ABOUT THIS TASK: Below are several entries. Transcribe exactly those lines that fall from the one with "polycrystalline transverse sound" through the one with "θ_D from the mean sound velocity: 412.6 K", end lines included.

AVAILABLE DATA:
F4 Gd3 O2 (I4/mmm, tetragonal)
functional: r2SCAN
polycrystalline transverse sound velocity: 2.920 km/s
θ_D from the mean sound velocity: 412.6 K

--

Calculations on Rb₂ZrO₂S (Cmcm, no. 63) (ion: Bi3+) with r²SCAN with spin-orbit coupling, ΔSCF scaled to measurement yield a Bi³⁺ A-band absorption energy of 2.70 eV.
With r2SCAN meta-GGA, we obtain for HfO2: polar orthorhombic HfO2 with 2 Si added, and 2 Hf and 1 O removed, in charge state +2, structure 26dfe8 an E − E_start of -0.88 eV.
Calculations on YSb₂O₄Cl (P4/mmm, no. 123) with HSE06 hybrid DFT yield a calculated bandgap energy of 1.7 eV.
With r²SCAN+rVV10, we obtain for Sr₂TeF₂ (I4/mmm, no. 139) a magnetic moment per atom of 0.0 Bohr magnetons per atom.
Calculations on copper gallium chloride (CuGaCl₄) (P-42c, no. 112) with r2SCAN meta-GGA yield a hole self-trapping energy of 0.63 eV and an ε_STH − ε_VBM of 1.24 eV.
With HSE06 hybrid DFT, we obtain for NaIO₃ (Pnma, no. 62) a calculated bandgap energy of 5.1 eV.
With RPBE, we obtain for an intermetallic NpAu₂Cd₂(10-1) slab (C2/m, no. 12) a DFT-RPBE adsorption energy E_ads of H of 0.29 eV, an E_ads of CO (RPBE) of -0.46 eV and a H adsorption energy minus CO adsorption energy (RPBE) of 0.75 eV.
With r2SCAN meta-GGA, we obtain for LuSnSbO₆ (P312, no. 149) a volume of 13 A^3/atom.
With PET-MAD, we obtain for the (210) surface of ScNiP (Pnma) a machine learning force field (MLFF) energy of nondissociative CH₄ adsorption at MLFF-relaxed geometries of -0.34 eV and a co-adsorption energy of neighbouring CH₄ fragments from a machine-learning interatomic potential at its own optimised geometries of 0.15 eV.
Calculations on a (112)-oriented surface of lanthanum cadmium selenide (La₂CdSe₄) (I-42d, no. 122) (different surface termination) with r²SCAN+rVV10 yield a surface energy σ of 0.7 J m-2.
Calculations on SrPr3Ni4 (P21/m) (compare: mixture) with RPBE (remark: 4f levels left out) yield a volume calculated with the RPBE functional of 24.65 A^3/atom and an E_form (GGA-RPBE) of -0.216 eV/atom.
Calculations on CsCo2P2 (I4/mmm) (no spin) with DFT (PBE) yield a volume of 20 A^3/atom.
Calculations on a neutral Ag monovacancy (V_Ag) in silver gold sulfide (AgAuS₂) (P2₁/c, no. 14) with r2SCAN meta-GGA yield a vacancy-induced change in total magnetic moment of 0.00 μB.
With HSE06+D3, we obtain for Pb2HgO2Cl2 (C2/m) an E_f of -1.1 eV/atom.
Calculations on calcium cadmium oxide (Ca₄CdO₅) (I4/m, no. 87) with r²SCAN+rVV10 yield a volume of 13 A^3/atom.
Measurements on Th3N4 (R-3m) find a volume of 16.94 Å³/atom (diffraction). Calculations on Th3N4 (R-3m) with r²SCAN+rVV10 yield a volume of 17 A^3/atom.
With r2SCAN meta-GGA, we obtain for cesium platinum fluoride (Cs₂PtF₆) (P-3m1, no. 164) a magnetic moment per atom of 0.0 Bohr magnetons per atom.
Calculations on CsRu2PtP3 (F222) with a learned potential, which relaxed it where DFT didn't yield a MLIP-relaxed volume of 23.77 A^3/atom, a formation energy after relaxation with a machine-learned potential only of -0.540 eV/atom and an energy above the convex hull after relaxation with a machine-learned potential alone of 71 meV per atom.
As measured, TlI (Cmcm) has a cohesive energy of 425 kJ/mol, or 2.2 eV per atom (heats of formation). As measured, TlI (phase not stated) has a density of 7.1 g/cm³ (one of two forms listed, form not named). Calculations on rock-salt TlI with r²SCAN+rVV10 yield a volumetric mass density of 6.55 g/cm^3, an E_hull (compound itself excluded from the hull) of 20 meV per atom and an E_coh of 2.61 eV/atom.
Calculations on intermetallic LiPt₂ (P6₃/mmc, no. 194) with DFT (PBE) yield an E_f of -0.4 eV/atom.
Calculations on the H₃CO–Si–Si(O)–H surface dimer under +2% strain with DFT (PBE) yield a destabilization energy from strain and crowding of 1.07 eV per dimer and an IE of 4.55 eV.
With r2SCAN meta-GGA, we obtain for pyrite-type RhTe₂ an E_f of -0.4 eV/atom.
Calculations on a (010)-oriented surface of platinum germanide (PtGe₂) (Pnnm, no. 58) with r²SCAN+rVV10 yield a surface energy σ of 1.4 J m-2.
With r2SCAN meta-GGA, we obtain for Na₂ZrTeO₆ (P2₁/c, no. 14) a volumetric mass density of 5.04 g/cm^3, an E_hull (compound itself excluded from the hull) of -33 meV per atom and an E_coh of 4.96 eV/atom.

TASK SOLUTION:
polycrystalline transverse sound velocity: 2.920 km/s
θ_D from the mean sound velocity: 412.6 K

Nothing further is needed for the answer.